There’s rather a lot riding on the Toulouse-Lautrec blockbuster at the National Gallery this summer.
Large sums of taxpayer money, the kickoff for the Centenary, and of course a failed blockbuster would have serious implications for the Gallery’s bottom line.
On one level it seems like a no brainer. Pretty much every intense young woman for the last forty years has hung a Latrec on their bedroom wall to show they are SENSITIVE and ARTISTIC. Just in case you missed the copy of The Bell Jar prominently displayed on the book case or (in extreme cases) the box cutter on their desk.
If the highly strung women are coming out in droves then those of us who enjoy their company will be sure to follow.

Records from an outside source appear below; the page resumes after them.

Relaxed structures from a DFT study of S at the Σ17 (530)[001] symmetric tilt grain boundary in bcc Mo

They can include metastable forms and reference structures, such as a clean host or a free molecule. Learned potentials proposed many of the starting structures, and made any amorphous part.

A periodic cell (144 Mo and 1 S atoms), relaxed in r2SCAN with the first 24 atoms held:
145
Lattice="9.4523 0 0 4.7262 9.186 0 0 0 26.3686" pbc="T T T"
Mo 3.284 4.9 0.523
Mo 6.435 4.9 0.523
Mo 9.585 4.9 0.523
Mo 4.811 7.105 0.649
Mo 7.962 7.105 0.649
Mo 11.112 7.105 0.649
Mo 2.116 0.154 1.606
Mo 5.267 0.154 1.606
Mo 8.418 0.154 1.606
Mo 3.649 2.293 1.946
Mo 6.8 2.293 1.946
Mo 9.951 2.293 1.946
Mo 6.012 6.886 24.422
Mo 9.163 6.886 24.422
Mo 12.314 6.886 24.422
Mo 4.479 4.747 24.763
Mo 7.63 4.747 24.763
Mo 10.781 4.747 24.763
Mo 2.448 2.512 25.72
Mo 5.598 2.512 25.72
Mo 8.749 2.512 25.72
Mo 0.921 0.307 25.845
Mo 4.072 0.307 25.845
Mo 7.223 0.307 25.845
Mo 5.059 4.43 2.569
Mo 8.211 4.429 2.572
Mo 11.36 4.429 2.57
Mo 3.5 6.624 3.026
Mo 6.651 6.622 3.026
Mo 9.802 6.623 3.027
Mo 5.164 8.738 3.629
Mo 8.315 8.736 3.625
Mo 11.465 8.737 3.628
Mo 2.015 1.753 4.162
Mo 5.169 1.753 4.162
Mo 8.316 1.752 4.162
Mo 3.568 3.894 4.684
Mo 6.72 3.894 4.688
Mo 9.869 3.896 4.682
Mo 5.144 6.049 5.211
Mo 8.292 6.051 5.214
Mo 11.444 6.054 5.213
Mo 6.734 8.195 5.76
Mo 9.885 8.201 5.768
Mo 13.035 8.202 5.766
Mo 3.591 1.171 6.279
Mo 6.74 1.177 6.293
Mo 9.889 1.179 6.29
Mo 2.011 3.344 6.837
Mo 5.163 3.339 6.847
Mo 8.304 3.338 6.848
Mo 3.588 5.501 7.367
Mo 6.737 5.492 7.376
Mo 9.888 5.497 7.372
Mo 5.181 7.636 7.902
Mo 8.332 7.637 7.913
Mo 11.485 7.647 7.916
Mo 2.048 0.614 8.416
Mo 5.197 0.621 8.455
Mo 8.335 0.621 8.452
Mo 3.612 2.769 8.941
Mo 6.743 2.751 9.011
Mo 9.877 2.768 8.971
Mo 5.143 4.963 9.524
Mo 8.291 4.961 9.518
Mo 11.449 4.976 9.495
Mo 3.652 7.07 10.113
Mo 6.812 7.059 10.116
Mo 9.97 7.072 10.12
Mo 3.719 0.039 10.537
Mo 5.274 9.181 10.49
Mo 6.852 0.071 10.57
Mo 2.047 2.265 11.019
Mo 8.29 2.23 11.225
Mo 5.057 2.214 11.263
Mo 9.733 4.441 11.547
Mo 6.575 4.349 11.561
Mo 3.433 4.403 11.551
Mo 5.484 6.577 12.604
Mo 8.639 6.611 12.598
Mo 11.765 6.638 12.57
Mo 7.102 8.739 12.639
Mo 10.209 8.857 12.65
S 0.793 1.327 12.656
Mo 13.341 8.754 12.654
Mo 4.466 4.27 13.745
Mo 10.765 4.365 13.746
Mo 7.612 4.322 13.758
Mo 5.984 2.126 13.999
Mo 2.749 2.147 14.1
Mo 8.961 2.166 14.309
Mo 8.871 9.12 14.746
Mo 5.724 9.061 14.803
Mo 12.009 9.095 14.769
Mo 4.194 6.94 15.161
Mo 7.356 6.946 15.17
Mo 10.492 6.944 15.153
Mo 2.734 4.823 15.797
Mo 5.884 4.822 15.788
Mo 9.032 4.837 15.822
Mo 4.285 2.605 16.283
Mo 10.602 2.626 16.33
Mo 7.405 2.623 16.367
Mo 5.817 0.467 16.846
Mo 2.675 0.466 16.854
Mo 8.965 0.458 16.887
Mo 5.83 7.479 17.382
Mo 8.98 7.488 17.378
Mo 12.134 7.479 17.379
Mo 4.281 5.323 17.914
Mo 7.429 5.334 17.924
Mo 10.582 5.329 17.92
Mo 2.716 3.155 18.461
Mo 5.856 3.156 18.462
Mo 9.009 3.161 18.472
Mo 1.127 0.992 19.007
Mo 4.277 0.991 19.004
Mo 7.426 0.983 19.02
Mo 4.283 8.009 19.533
Mo 7.433 8.015 19.528
Mo 10.585 8.015 19.526
Mo 5.871 5.854 20.076
Mo 9.023 5.857 20.077
Mo 12.175 5.856 20.075
Mo 4.297 3.68 20.602
Mo 7.449 3.68 20.606
Mo 10.602 3.681 20.608
Mo 2.719 1.518 21.161
Mo 5.865 1.519 21.163
Mo 9.019 1.52 21.163
Mo 5.873 8.542 21.69
Mo 9.025 8.542 21.689
Mo 12.174 8.541 21.693
Mo 4.335 6.39 22.209
Mo 7.486 6.391 22.209
Mo 10.637 6.392 22.21
Mo 2.769 4.188 22.731
Mo 5.921 4.187 22.734
Mo 9.073 4.188 22.733
Mo 1.101 2.062 23.346
Mo 4.252 2.062 23.341
Mo 7.402 2.063 23.345
Mo 7.4 9.047 23.8
Mo 10.551 9.048 23.8
Mo 13.702 9.048 23.8

A periodic cell (144 Mo and 1 S atoms), relaxed in r2SCAN with the first 24 atoms held:
145
Lattice="9.4523 0 0 4.7262 9.186 0 0 0 26.3686" pbc="T T T"
Mo 3.284 4.9 0.523
Mo 6.435 4.9 0.523
Mo 9.585 4.9 0.523
Mo 4.811 7.105 0.649
Mo 7.962 7.105 0.649
Mo 11.112 7.105 0.649
Mo 2.116 0.154 1.606
Mo 5.267 0.154 1.606
Mo 8.418 0.154 1.606
Mo 3.649 2.293 1.946
Mo 6.8 2.293 1.946
Mo 9.951 2.293 1.946
Mo 6.012 6.886 24.422
Mo 9.163 6.886 24.422
Mo 12.314 6.886 24.422
Mo 4.479 4.747 24.763
Mo 7.63 4.747 24.763
Mo 10.781 4.747 24.763
Mo 2.448 2.512 25.72
Mo 5.598 2.512 25.72
Mo 8.749 2.512 25.72
Mo 0.921 0.307 25.845
Mo 4.072 0.307 25.845
Mo 7.223 0.307 25.845
Mo 5.037 4.426 2.571
Mo 8.188 4.423 2.567
Mo 11.339 4.427 2.571
Mo 3.468 6.619 3.026
Mo 6.616 6.619 3.025
Mo 9.77 6.619 3.025
Mo 5.127 8.729 3.633
Mo 8.278 8.732 3.631
Mo 11.431 8.728 3.629
Mo 1.966 1.744 4.165
Mo 5.117 1.745 4.166
Mo 8.268 1.742 4.165
Mo 3.512 3.886 4.689
Mo 6.662 3.883 4.685
Mo 9.814 3.878 4.681
Mo 5.077 6.039 5.218
Mo 8.226 6.032 5.203
Mo 11.381 6.039 5.216
Mo 6.659 8.187 5.762
Mo 9.815 8.189 5.761
Mo 12.967 8.184 5.772
Mo 3.507 1.171 6.295
Mo 6.659 1.163 6.295
Mo 9.811 1.159 6.298
Mo 1.918 3.317 6.848
Mo 8.216 3.316 6.843
Mo 5.062 3.321 6.856
Mo 9.782 5.464 7.346
Mo 3.486 5.471 7.385
Mo 6.626 5.474 7.37
Mo 5.06 7.605 7.936
Mo 8.201 7.623 7.868
Mo 11.383 7.622 7.908
Mo 5.077 0.616 8.438
Mo 8.232 0.61 8.45
Mo 1.925 0.606 8.451
Mo 3.461 2.728 9.025
Mo 6.597 2.742 9.001
Mo 9.758 2.725 8.999
Mo 5.006 4.929 9.543
Mo 8.132 4.909 9.48
Mo 11.314 4.887 9.478
Mo 9.781 7.066 9.962
Mo 6.706 7.048 10.12
Mo 12.971 7.062 10.175
Mo 0.451 0.008 10.535
Mo 3.593 0.021 10.505
Mo 6.754 0.109 10.508
Mo 1.749 2.18 11.284
Mo 4.873 2.161 11.348
Mo 8.058 2.194 11.264
Mo 3.294 4.339 11.572
Mo 6.45 4.333 11.579
Mo 9.524 4.28 11.561
S 10.82 6.234 11.854
Mo 8.375 6.699 12.559
Mo 10.373 8.592 12.619
Mo 7.121 8.976 12.644
Mo 5.657 6.618 12.68
Mo 13.385 8.995 12.687
Mo 12.481 6.614 13.301
Mo 4.6 4.29 13.72
Mo 7.699 4.305 13.717
Mo 10.893 4.343 13.727
Mo 6.128 2.101 13.971
Mo 2.962 2.214 14.02
Mo 9.279 2.181 14.018
Mo 9.033 9.143 14.675
Mo 12.17 9.145 14.826
Mo 5.865 9.172 14.781
Mo 7.488 6.982 15.143
Mo 4.442 6.992 15.349
Mo 10.648 6.974 15.274
Mo 2.883 4.825 15.822
Mo 6.02 4.812 15.788
Mo 9.166 4.835 15.777
Mo 4.431 2.63 16.28
Mo 7.58 2.632 16.277
Mo 10.734 2.654 16.282
Mo 2.814 0.5 16.824
Mo 5.938 0.499 16.852
Mo 9.106 0.514 16.875
Mo 5.961 7.504 17.404
Mo 9.092 7.505 17.375
Mo 12.246 7.499 17.418
Mo 4.395 5.325 17.945
Mo 7.546 5.336 17.913
Mo 10.69 5.332 17.928
Mo 5.965 3.167 18.449
Mo 2.813 3.164 18.456
Mo 9.115 3.178 18.451
Mo 1.224 1.015 18.999
Mo 4.37 1.011 19
Mo 7.521 1.013 19.005
Mo 4.376 8.033 19.54
Mo 7.525 8.03 19.519
Mo 10.667 8.029 19.531
Mo 5.951 5.86 20.084
Mo 9.098 5.864 20.078
Mo 12.25 5.861 20.082
Mo 4.366 3.686 20.608
Mo 7.516 3.692 20.603
Mo 10.666 3.689 20.606
Mo 2.781 1.527 21.153
Mo 5.931 1.53 21.154
Mo 9.082 1.533 21.158

Relaxed structures from a DFT study of interstitial Li at the antiphase boundary on (110) in GaSb (F-43m)

They can include metastable forms, forms that only their symmetry keeps from distorting, and reference structures, such as a clean host or a free molecule. Many lattices were held, and may come from another functional. Learned potentials proposed many of the starting structures, and made any amorphous part.

A periodic cell with the fault and a point defect at one site (64 Ga, 1 Li and 64 Sb atoms, charge +1), relaxed in r2SCAN:
129
Lattice="8.673 -6.1327 0 8.673 6.1327 0 0 0 34.7238" pbc="T T T"
Ga 6.496 -3.035 1.042
Ga 10.856 -3.035 1.041
Sb 4.337 -1.494 1.044
Sb 13.015 -1.495 1.044
Sb 8.676 -1.446 0.995
Ga 6.515 3.106 1.058
Ga 10.838 3.107 1.058
Sb 8.676 4.648 1.051
Ga 8.674 -6.12 3.236
Li 8.673 -3.014 3.247
Ga 4.409 -0.018 3.235
Ga 12.938 -0.019 3.234
Ga 8.674 0.054 3.235
Sb 2.231 1.533 3.24
Sb 15.117 1.532 3.239
Sb 6.512 1.588 3.238
Sb 10.836 1.588 3.238
Ga 6.489 -3.009 5.421
Ga 10.855 -3.009 5.422
Sb 4.332 -1.473 5.436
Sb 13.011 -1.472 5.436
Ga 6.51 3.134 5.402
Ga 10.833 3.134 5.402
Sb 8.672 4.668 5.43
Sb 8.672 -1.428 5.482
Sb 2.161 1.491 7.518
Sb 6.491 1.513 7.514
Sb 10.847 1.513 7.514
Sb 15.178 1.492 7.518
Ga 4.335 -0.055 7.705
Ga 13.003 -0.053 7.705
Ga 8.669 6.07 7.705
Ga 8.669 -0.006 7.778
Ga 4.33 -1.475 9.676
Ga 8.667 -1.496 9.695
Ga 13.004 -1.474 9.676
Ga 8.667 4.652 9.677
Sb 6.494 -3.033 9.851
Sb 10.841 -3.033 9.851
Sb 6.496 3.107 9.856
Sb 10.838 3.106 9.856
Sb 4.329 -0.063 11.933
Sb 8.666 -0.061 11.938
Sb 13.002 -0.063 11.933
Sb 8.666 6.069 11.931
Ga 2.16 1.461 11.963
Ga 6.496 1.463 11.963
Ga 10.835 1.463 11.963
Ga 15.17 1.461 11.963
Sb 6.498 -3.109 14.105
Sb 10.834 -3.109 14.105
Ga 4.33 -1.579 14.112
Ga 8.666 -1.579 14.115
Ga 13.003 -1.579 14.112
Sb 6.499 3.024 14.105
Sb 10.835 3.024 14.106
Ga 8.667 4.554 14.111
Sb 4.331 -0.044 16.272
Sb 8.667 -0.044 16.274
Sb 13.004 -0.045 16.272
Ga 2.162 1.485 16.272
Ga 6.499 1.486 16.273
Ga 10.835 1.485 16.273
Ga 15.172 1.485 16.272
Sb 8.667 6.088 16.272
Sb 6.501 -3.111 18.433
Sb 10.838 -3.111 18.433
Ga 4.333 -1.581 18.438
Ga 8.669 -1.582 18.439
Ga 13.006 -1.581 18.438
Sb 6.501 3.022 18.433
Sb 10.837 3.022 18.433
Ga 8.669 4.552 18.438
Sb 4.334 -0.042 20.6
Sb 8.671 -0.042 20.6
Sb 13.007 -0.042 20.6
Ga 2.167 1.488 20.599
Ga 6.503 1.488 20.599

But on another level it’s going to take some doing to put on a show significantly better than the average framing shop for a poster artist who’s work has been mass produced for well over a century.
Which brings me to my concern from the photograph above, taken in Turner over the weekend.
About five years ago the recycling shops at the tips (IIRC it was Revolve back then) filled up quite remarkably with canvas prints of Allanis Morissette as the same sort of intense young woman gradually realised that rain on their wedding day is not, in point of fact, ironic.
Is this just a one off? A statistical blip that can be ignored? Or is it the start of something as the SENSITIVE and ARTISTIC women move on after all this time?